Bit Manipulations - rotateLeft

Question

The goal is to write a method that moves n number of bits in a 32 bit machine to the left by only using ~, !, |, &, ^, +, >>, << (no for loops, if statements, so on...). I think that what I've got should work. My problem is that the variable move_left seems to not behave properly. Here is my code which is broken down into steps in order for me to track down the problem:

int rotateLeft(int x, int n) 
 {
     int move_left = (0x20 + (~n + 1)); // 32 - n
     int expr1 = x >> n; // chopping off n bits on the right
     int expr2 = ~((~0x0) << n); // n number of 1s on the right
     int expr3 = expr2 & x; // the bits that now need to be on the left
     int expr4 = expr3 << move_left; // the correct bits on the left
     int expr7 = ~0x0 << move_left; // breaking down expr5
     int expr5 = (~((~0x0) << move_left)); //
     int expr6 = expr5 & expr1; // copying the right sided body
     int result = expr6 | expr4; //adding the left side

     printf("%d\n%d\n%d\n%d\n%d\n%d\n", move_left, expr1, expr7, expr5, expr6, expr4);

     return result;
 }

When testing with rotateLeft(-2147483648[0x80000000],0[0x0]) the result, however, is incorrect.
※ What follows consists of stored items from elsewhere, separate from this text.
DFT results

A (100)-oriented surface of SrSc2O4 (No. 63) (top layer SrSc2O4, then SrSc2O4) was studied in DFT (r2SCAN), where its E_surf equals 1.47 J/m2.
The C–O exchange defect in MnH2CPO6 (No. 12) (charge: 0) was studied in r2SCAN+U (remark: ends as another defect, in which an exchanged atom lies far from the site that it was given), where its site-exchange energy for two neighboring atoms equals 4.90 eV.
Within r2SCAN+U, a (111)-oriented surface of spinel Ni2GeO4 (top layer half a layer of Ni, then 4 O) is found to have a local magnetic moment of the topmost Ni atoms of 1.53 Bohr magnetons.
A substitutionally disordered alloy of SrRhIr (No. 227) was studied in DFT (r2SCAN), where its ΔE_mix equals -4.4 meV/atom, its regular-solution interaction parameter equals -0.027 eV per shared site, its spin magnetisation per atom equals 0.18 Bohr magnetons per atom, its crystallographic density Dx equals 11.14 g/cc and its deviation from Vegard's law, (V − V_Vegard)/V_Vegard equals 0.0 %.
Within hybrid DFT (HSE06), a N vacancy defect in Ga3AlN4 (No. 215) is found to have a (0/-1) acceptor level above the valence band of 3.57 eV and a (0/-1) acceptor level below the conduction band of 0.06 eV.
Within r2SCAN+rVV10 with HSE06 band edges, Ba on Mg's site in BaMg5Bi4 (P-3m1) (site 1b at 0 0 0.5, in the growth that favours it most) is found to have a defect formation energy E^f for a mid-gap Fermi level of 0.81 eV.
Within DFT (r2SCAN), dilute O on the C site in hexagonal WC is found to have a ΔH_sol at saturation of 0.64 eV and a solute-induced volume change of -0.1 Å³ per solute atom.
Within r2SCAN+rVV10, an electron trapped by its own lattice distortion in Bi3B5O12 (No. 62) is found to have a self-trapping energy EST of 0.66 eV, an Ec − Et of 2.19 eV, a distortion energy E_dist of 1.53 eV and a migration barrier of 0.37 eV.
Within DFT (r2SCAN), a (100)-oriented surface of V2FeGe (No. 40) (top layer half a layer of V, then VFeGe) is found to have an E_surf of 2.20 J/m2.
Within r2SCAN with HSE06 band edges, Li on the Sr site in SrGeO3 (No. 2) (2i, frac. coords. 0.42 0.84 0.99, growth conditions minimizing the defect's E_form) (remark: further charges may be stable) is found to have a defect formation energy at the valence band maximum (q = 0) of 2.05 eV and a defect formation energy at the valence band maximum (q = -1) of 3.63 eV.
The (101) surface of Co2ZnGa (I4/mmm) (ending in half a plane of Zn over Co) was studied in DFT (r2SCAN), where its scalar surface stress ½ Tr f (positive if tensile) equals 0.5 N/m.
A (100)-oriented surface of TlAgTe (No. 62) (top layer Tl, then Ag, from the bulk band edges) was studied in hybrid DFT (HSE06), where its electron affinity (EA) equals 3.37 eV.
Within DFT (r2SCAN), a substitutionally disordered alloy of Cu1.25Au0.75O (No. 224) is found to have an enthalpy of formation of -0.29 eV/atom.
A neutral Al vacancy defect in chalcopyrite GaAlN2 (in the aluminum-rich limit) was studied in DFT (r2SCAN), where its formation energy before relaxation equals 10.12 eV and its change in total magnetic moment equals 3 Bohr magnetons.
Within DFT (r2SCAN), a (01-11)-oriented surface of 1T-LiVS2 (top layer S, then Li and V) is found to have a vacuum work function of 3.98 eV.
Within r2SCAN+rVV10, a (010)-oriented surface of Nb2PS10 (No. 18) (top layer S, then 4 S, from the bulk band edges) is found to have an electron affinity (EA) of 4.39 eV.
A (100)-oriented surface of V2P (No. 62) (top layer half a layer of P, then V) was studied in DFT (r2SCAN), where its E_surf equals 2.31 J/m2.
Within r2SCAN+rVV10, the (010) surface of Ba2GeAs2 (P21/c) (ending in Ba over Ba and 2 As, from the bulk band edges) is found to have an electron affinity (EA) of 2.01 eV.
The Ca-Si pair (Ca_Y–Si_Y) in cubic Y2O3 was studied in hybrid DFT (HSE06), where its pairing energy (Fermi energy at mid-gap, positive means attraction) equals 0.46 eV and its pairing energy (neutral pair from neutral constituents, positive means attraction) equals 4.81 eV.
Within r2SCAN with HSE06 band edges, C on O's site in cristobalite-type BAsO4 (I-4) (remark: further charges may be stable) is found to have a number of unpaired spins in charge state +4 of 0.00, a number of unpaired spins in charge state +2 of 0.00, a number of unpaired spins in charge state +1 of 1, a number of unpaired spins in charge state 0 of 0.00 and a number of unpaired spins in charge state -2 of 0.00.
Within DFT (r2SCAN), a (10-1)-oriented surface of alpha-LaB3O6 (top layer 2 O, then B, from the bulk band edges) is found to have an ionisation energy of 6.88 eV.
Within hybrid DFT (HSE06), a (001)-oriented surface of RbIn3S5 (No. 10) (top layer half a layer of Rb, then S, from the bulk band edges) is found to have an electron affinity (EA) of 3.56 eV.
The Mg self-interstitial in Na6MgS4 (No. 186) was studied in r2SCAN with HSE06 band edges (remark: further charges may be stable), where its ZPL (h⁺ capture at q = 0) equals 3.22 eV, its reorganization energy for hole capture by the q = 0 defect equals 1.07 eV, its average phonon energy ⟨ħω⟩ for hole trapping at a defect of charge 0 equals 27 meV, its lower bound on the Huang–Rhys factor S for hole capture in charge state 0 equals 39.6, its classical barrier ΔEb for non-radiative hole capture in the 0 charge state equals 1.09 eV and its emission peak energy for radiative hole capture in charge state 0 equals 2.16 eV.
Within r2SCAN with HSE06 band edges, As on Zn's site in wurtzite ZnO (P63mc) (remark: further charges may be stable) is found to have a (+3/+1) transition level above the valence band of 1.61 eV and a (+3/+1) transition level below the conduction band of 0.92 eV.
The (101) surface of Rb2RuO4 (Pnma) (ending in half a plane of O over half a plane of O and RuO2, from the bulk band edges) was studied in hybrid DFT (HSE06), where its ionisation energy equals 5.83 eV.
Within r2SCAN with HSE06 band edges, interstitial Li in WO3 (Pbcn) (in the growth that favours it most) is found to have a defect formation energy at the valence band maximum (q = +1) of -2.65 eV and a defect formation energy at the valence band maximum (q = 0) of 0.22 eV.
Within r2SCAN+U, a (01-12)-oriented surface of FeGaF6 (No. 148) (top layer half a layer of F, then 2 F, FeGa, 2 F and 2 F) is found to have a calculated electronic band gap of the surface of 2.87 eV.
A neutral Cr vacancy in alpha-MnMoO4-type CrVO4 (C2/m) (site 4g at 0 0.18 0, Cr-rich) was studied in r2SCAN+U, where its energy of formation equals 8.37 eV.
Mg on Al's site next to a vacancy of Al in θ-Al2O3 (C2/m) was studied in hybrid DFT (HSE06) (remark: Mg_Al–v_Al(+2) can rearrange into a lower defect; the host may rearrange around Mg_Al–v_Al(+2); Mg_Al–v_Al can rearrange into a lower defect; v_Al(+2) can rearrange into a lower defect; the host may rearrange around v_Al(+2)), where its pairing energy (Fermi energy at the valence band edge, positive means attraction) equals 0.59 eV.
Mg on the Y site in RbYS2 (No. 166) (Δμ at the growth limit of lowest defect ΔHf) was studied in r2SCAN+rVV10 with HSE06 band edges, where its defect formation energy at the valence band maximum (q = +1) equals 1.03 eV, its defect formation energy at the valence band maximum (q = 0) equals 1.38 eV and its defect formation energy at the valence band maximum (q = -1) equals 2.05 eV.
A (001)-oriented surface of FeNiAl2 (No. 123) (top layer half a layer of Al, then FeNi) was studied in DFT (r2SCAN), where its scalar surface stress ½ Tr f (positive if tensile) equals 2.8 N/m.
A (101)-oriented surface of NaTbP2S6 (No. 2) (top layer 2 S, then S, from the bulk band edges) was studied in DFT (r2SCAN) (remark: 4f levels left out), where its electron affinity (EA) equals 3.33 eV.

When tracking down my arguments, the print is:

32
-2147483648
-1
0
0
0

I do not understand how move_left is 32 (which is right), but ~0x0 << move_left is somehow -1 when it should be 0! (When I substitute left_right with 0x20 in expr7, then it prints 0 correctly.)

I appreciate any help!

Answer 1

From the C99 standard, clause 6.5.7 (3), on bitshift operators:

(...) If the value of the right operand is negative or is greater than or equal to the width of the promoted left operand, the behavior is undefined.
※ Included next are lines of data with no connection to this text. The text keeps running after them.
DFT results

DFT (r2SCAN) predicts that the La-La pair (La_{Hf}–La_{Hf}) in o-HfO2 (Pca21, No. 29) (remark: the host may rearrange around La_Hf–La_Hf(+2); the host may rearrange around La_Hf–La_Hf(+1)) has a transition level above valence band (+2/+1) of -0.08 eV.
r2SCAN+rVV10 with HSE06 band edges predicts that a S-on-P substitution (S_{P}) in orthorhombic Sr3P4 (Fdd2, No. 43) (at (0.09, 0.17, 0.99) on the 16b Wyckoff position) has an emission width at 300 K (hole capture at charge -1) of 0.29 eV.
r2SCAN+rVV10 with HSE06 band edges gives Sb on Ge's site in CdIn2GeAs4 (I-42m) (in the growth that favours it most) a formation energy with Fermi level in mid gap of 0.43 eV.
r2SCAN with HSE06 band edges predicts that a K-on-Ba substitution (K_{Ba}) in monoclinic BaTe4O9 (C2/c, No. 15) (in the growth limit that most favours this defect) (remark: further charges may be stable) has a formation energy with Fermi level in mid gap of -0.15 eV.
DD-RSH-CAM gives O vacancy in Y4Al4O11 (P1) (site 1a at 0.22 0.84 0.71) (remark: The perfect crystal gains by a distortion that a defect or a carrier set off in another calculation, so it is probably unstable at 0 K, and these numbers are for the undistorted form) a transition level above valence band (-1/-2) of 2.83 eV and a transition level below conduction band (-1/-2) of 0.60 eV.
r2SCAN+rVV10 with HSE06 band edges predicts that antisite B on the Se sublattice (B_{Se}) in orthorhombic BaB2Se4 (Cccm, No. 66) (8l Wyckoff site, x = 0.25, y = 0.89, z = 0) (remark: further charges may be stable) has a unpaired electrons (charge +1) of 0.00, a unpaired electrons (charge 0) of 1 and a unpaired electrons (charge -3) of 0.00.
DFT (r2SCAN) gives the (110) facet of monoclinic BaSF (C2/m, No. 12) (Ba-terminated, with F beneath) a tensile surface stress averaged over directions of 0.2 N/m.
r2SCAN+rVV10 predicts that the (101) facet of tetragonal Ca8Sb5Te (I-4, No. 82) (Sb-terminated, with Ca and Sb beneath) has a work function of 4.58 eV.
r2SCAN with HSE06 band edges predicts that a N-on-O substitution (N_{O}) in rhombohedral KScO2 (R-3m, No. 166) (in the growth limit that most favours this defect) has a formation energy with Fermi level in mid gap of 1.80 eV.
r2SCAN+rVV10 with HSE06 band edges predicts that a vanadium-on-Ge substitution in monoclinic Ge3SeS2 (P21/m, No. 11) (2e site, x = 0.26, y = 0.25, z = 0.49, in the growth limit that most favours the defect) (remark: further charges may be stable) has a formation energy with Fermi level at valence band top (charge +2) of 1.69 eV, a formation energy with Fermi level at valence band top (charge +1) of 1.40 eV, a formation energy with Fermi level at valence band top (charge 0) of 1.35 eV, a formation energy with Fermi level at valence band top (charge -1) of 2.03 eV, a formation energy with Fermi level at valence band top (charge -2) of 2.60 eV and a formation energy with Fermi level at valence band top (charge -3) of 3.95 eV.
DFT (r2SCAN) gives orthorhombic BaNiO2 (Cmcm, No. 63) a calculated band gap of 0.85 eV.
r2SCAN+U gives monoclinic MgGa2V3O8 (C2/m, No. 12) a nearest neighbours (Ga–O) of 1.86 Å, a nearest neighbours (V–O) of 2.00 Å and a nearest neighbours (Mg–O) of 2.05 Å.
r2SCAN+U predicts that the (010) facet of orthorhombic MgNi2O3 (Immm, No. 71) (MgNi2O3-terminated, with MgNi2O3 beneath) has a moment within spheres of topmost atoms (Ni) of 1.66 μB.
r2SCAN with HSE06 band edges predicts that a Cl-on-O substitution (Cl_{O}) in rhombohedral CoBO3 (R-3c, No. 167) has a transition level above valence band (+1/0) of 2.21 eV and a transition level below conduction band (+1/0) of 1.05 eV.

As you have experienced, this is not a purely theoretical concern; there are platforms on which bitshift operations with operands outside this range do any number of things because it was easier/faster/more efficient/required less space to build the hardware that way. But it doesn't end there. Quoth 6.5.7(4):

The result of E1 << E2 is E1 left-shifted E2 bit positions; vacated bits are filled with zeroes. If E1 has an unsigned type, the value of the result is E1 x 2^E2, reduced modulo one more than the maximum value representable in the result type. If E1 has signed type and nonnegative value, and E1 x 2^E2 is representable in the result type, then that is the resulting value; otherwise, the behavior is undefined.

and (5):

The result of E1 >> E2 is E1 right-shifted E2 bit positions. If E1 has an unsigned type or if E1 has a signed type and a nonnegative value, the value of the result is the integral part of the quotient of E1 / 2^E2. If E1 has a signed type and a negative value, the resulting value is implementation-defined.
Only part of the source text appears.